Using the text about the 2021 Chevrolet Silverado 1500, explain in one to three sentences how the combined mpg figures it gives support the statement that "The turbodiesel gets the best mileage". Compare the turbodiesel's figure with the combined figure printed for each of the other engines in that paragraph.

**Passage to read:**
= Beginning of Section =

2021 Chevrolet Silverado 1500

By January 13, 2021

The 2021 Chevy Silverado is a full-size pickup truck that seats six, and comes in eight trim levels, seven powertrains, three cab sizes, three bed sizes, and more standard and optional features than we can list. It’s a blocky truck with a workmanlike interior. For 2021 its towing capability improves with its smaller engines, and GM’s innovative 6-way tailgate is added as an option.

The Silverado’s smallest engines are a 2.7-liter turbo-4 and 3.0-liter turbodiesel-6. The base engine is a 4.3-liter V-6, while the most popular engine is a 5.3-liter V-8 that can be had with a 6-speed, 8-speed, or 10-speed automatic transmission. At the top of the line, there’s a 6.2-liter V-8 capable of towing 11,900 pounds.

The turbodiesel gets the best mileage, with an EPA-rated 23 mpg city, 33 highway, 27 combined. The 2.7-liter turbo-4 gets 20/23/21 mpg with rear-wheel drive, and 19/22/20 mpg with four-wheel drive. The 5.3-liter V-8 in four-wheel drive with the 10-speed gets 16/22/19 mpg, which is 1 mpg better than with the 8-speed. The 6.2-liter V-8 gets 16/20/17 mpg with its standard 4WD and 10-speed automatic.

Safety-wise, the Silverado earns four stars overall from the NHTSA, while the IIHS calls it “Marginal” in a head-on crash, with “Poor” standard headlights. Automatic emergency braking is available, but does not come standard.

= End of Section =

**Dataset entries:**

= Beginning of Section =

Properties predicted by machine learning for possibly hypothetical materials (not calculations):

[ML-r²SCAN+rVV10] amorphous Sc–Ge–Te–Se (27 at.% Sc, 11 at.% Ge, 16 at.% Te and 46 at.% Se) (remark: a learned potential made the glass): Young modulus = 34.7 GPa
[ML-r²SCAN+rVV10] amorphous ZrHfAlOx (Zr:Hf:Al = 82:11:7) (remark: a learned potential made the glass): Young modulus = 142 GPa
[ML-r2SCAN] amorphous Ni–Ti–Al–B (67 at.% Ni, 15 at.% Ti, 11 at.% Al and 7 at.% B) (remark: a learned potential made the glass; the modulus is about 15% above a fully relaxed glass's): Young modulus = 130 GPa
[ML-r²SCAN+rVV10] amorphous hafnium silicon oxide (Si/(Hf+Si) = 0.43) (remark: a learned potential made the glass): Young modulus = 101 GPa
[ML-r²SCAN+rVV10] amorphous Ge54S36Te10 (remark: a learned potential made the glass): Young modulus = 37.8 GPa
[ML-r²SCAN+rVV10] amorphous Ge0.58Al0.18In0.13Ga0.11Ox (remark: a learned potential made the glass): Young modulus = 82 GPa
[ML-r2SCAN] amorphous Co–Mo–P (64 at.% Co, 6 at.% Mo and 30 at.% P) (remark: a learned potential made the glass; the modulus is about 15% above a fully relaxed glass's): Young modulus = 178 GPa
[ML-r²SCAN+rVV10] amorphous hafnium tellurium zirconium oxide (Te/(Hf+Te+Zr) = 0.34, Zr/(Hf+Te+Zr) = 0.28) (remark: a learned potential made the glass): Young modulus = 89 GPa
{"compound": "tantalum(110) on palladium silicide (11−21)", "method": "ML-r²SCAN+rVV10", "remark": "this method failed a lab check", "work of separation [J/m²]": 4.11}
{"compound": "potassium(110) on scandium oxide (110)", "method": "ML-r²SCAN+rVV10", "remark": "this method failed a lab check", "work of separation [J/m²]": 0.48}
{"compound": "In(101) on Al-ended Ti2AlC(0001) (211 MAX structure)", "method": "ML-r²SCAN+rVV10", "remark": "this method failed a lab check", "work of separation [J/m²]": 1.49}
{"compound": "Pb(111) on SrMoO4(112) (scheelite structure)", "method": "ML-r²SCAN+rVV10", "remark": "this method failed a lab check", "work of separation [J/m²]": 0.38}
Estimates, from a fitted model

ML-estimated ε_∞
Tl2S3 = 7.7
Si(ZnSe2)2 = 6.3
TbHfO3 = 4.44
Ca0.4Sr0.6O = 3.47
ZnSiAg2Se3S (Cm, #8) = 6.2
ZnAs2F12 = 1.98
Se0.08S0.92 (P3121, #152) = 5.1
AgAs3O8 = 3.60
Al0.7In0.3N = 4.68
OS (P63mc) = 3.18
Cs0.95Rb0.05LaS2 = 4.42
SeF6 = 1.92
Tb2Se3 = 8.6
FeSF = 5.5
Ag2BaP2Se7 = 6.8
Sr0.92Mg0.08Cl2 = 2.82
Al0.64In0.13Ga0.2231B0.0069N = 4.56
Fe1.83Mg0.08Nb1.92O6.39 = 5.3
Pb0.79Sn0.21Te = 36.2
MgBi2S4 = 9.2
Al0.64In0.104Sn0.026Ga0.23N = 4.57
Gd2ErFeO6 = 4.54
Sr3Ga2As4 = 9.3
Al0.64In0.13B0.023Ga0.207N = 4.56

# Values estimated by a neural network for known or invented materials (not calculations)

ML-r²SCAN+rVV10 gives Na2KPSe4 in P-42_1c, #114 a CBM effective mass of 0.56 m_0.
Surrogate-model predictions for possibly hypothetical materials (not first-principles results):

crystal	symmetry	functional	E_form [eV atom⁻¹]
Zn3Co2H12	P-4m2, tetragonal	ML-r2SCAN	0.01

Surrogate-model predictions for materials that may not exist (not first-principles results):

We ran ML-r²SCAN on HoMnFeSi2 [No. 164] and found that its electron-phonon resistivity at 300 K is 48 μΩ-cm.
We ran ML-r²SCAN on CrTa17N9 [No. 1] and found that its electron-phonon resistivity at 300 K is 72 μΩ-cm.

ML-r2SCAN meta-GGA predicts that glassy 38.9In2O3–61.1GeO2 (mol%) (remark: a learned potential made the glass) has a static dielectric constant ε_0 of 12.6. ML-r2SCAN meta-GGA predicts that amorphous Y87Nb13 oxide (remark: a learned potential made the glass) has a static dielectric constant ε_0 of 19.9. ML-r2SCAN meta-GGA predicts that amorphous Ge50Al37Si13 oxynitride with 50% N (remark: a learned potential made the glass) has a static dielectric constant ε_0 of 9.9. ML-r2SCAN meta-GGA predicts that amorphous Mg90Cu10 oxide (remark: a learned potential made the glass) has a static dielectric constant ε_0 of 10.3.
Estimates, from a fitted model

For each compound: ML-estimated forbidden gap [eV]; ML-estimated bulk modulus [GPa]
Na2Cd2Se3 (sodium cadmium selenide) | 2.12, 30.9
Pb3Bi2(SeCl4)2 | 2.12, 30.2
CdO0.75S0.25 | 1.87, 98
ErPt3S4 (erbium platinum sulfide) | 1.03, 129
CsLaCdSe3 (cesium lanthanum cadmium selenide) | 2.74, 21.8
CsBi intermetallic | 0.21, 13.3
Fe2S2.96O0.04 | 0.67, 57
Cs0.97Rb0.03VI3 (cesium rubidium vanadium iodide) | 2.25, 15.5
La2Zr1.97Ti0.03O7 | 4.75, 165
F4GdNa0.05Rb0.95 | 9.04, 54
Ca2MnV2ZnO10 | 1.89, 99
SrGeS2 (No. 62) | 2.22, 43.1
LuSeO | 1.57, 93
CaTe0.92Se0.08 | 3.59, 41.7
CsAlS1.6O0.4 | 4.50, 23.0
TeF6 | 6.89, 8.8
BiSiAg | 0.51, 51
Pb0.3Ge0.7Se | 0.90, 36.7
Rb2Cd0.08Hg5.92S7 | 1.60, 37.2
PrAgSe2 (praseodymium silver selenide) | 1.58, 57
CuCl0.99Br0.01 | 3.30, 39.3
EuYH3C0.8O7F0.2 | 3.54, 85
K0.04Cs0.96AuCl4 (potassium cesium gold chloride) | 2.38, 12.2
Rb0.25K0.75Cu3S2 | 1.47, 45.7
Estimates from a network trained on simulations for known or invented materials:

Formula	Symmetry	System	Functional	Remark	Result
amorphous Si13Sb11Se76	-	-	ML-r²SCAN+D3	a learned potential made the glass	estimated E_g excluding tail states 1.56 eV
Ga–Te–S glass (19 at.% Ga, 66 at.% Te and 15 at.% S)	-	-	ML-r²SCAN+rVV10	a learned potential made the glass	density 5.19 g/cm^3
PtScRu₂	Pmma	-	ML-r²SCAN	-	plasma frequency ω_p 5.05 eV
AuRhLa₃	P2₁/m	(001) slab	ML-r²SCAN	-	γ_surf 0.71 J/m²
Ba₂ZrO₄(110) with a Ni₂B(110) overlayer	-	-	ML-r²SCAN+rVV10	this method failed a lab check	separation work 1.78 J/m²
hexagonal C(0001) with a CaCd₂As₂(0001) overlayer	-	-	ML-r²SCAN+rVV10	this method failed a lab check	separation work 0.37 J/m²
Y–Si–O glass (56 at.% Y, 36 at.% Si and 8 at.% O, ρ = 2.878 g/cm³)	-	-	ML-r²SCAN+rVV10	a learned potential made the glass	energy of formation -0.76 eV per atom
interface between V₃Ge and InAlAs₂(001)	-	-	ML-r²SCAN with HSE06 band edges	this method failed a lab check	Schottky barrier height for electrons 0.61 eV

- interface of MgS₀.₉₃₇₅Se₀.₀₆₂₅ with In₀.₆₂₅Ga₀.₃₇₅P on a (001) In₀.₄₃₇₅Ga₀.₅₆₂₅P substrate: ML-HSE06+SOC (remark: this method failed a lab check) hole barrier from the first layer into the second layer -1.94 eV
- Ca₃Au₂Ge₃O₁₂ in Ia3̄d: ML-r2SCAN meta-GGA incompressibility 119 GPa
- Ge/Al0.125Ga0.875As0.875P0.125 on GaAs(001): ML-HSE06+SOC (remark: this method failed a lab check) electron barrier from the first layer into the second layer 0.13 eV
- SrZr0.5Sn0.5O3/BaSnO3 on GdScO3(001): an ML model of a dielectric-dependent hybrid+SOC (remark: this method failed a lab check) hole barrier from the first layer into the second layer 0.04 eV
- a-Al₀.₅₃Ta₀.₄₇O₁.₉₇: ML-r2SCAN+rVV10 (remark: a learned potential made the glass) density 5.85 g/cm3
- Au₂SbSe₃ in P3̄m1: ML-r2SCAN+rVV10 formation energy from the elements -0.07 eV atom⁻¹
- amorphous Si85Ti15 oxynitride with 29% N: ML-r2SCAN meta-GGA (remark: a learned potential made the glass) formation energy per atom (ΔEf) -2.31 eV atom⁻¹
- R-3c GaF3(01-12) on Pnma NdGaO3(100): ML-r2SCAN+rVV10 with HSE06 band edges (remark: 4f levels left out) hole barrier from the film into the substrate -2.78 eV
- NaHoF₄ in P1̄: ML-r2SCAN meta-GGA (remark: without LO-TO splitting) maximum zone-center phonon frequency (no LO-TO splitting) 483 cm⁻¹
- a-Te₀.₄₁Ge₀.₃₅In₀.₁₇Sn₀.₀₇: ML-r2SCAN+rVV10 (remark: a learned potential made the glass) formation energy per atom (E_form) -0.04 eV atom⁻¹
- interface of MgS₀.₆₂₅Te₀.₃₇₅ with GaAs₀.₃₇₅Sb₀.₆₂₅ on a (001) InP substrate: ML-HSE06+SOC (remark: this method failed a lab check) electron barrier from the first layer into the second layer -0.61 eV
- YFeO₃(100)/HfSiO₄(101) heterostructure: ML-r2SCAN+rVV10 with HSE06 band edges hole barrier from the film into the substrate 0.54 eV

= End of Section =

**Result of this task:**
The turbodiesel is rated at 27 mpg combined, which is higher than every other combined figure given. The 2.7-liter turbo-4 gets 21 mpg with rear-wheel drive and 20 mpg with four-wheel drive, the 5.3-liter V-8 in four-wheel drive with the 10-speed gets 19 mpg, and the 6.2-liter V-8 gets 17 mpg.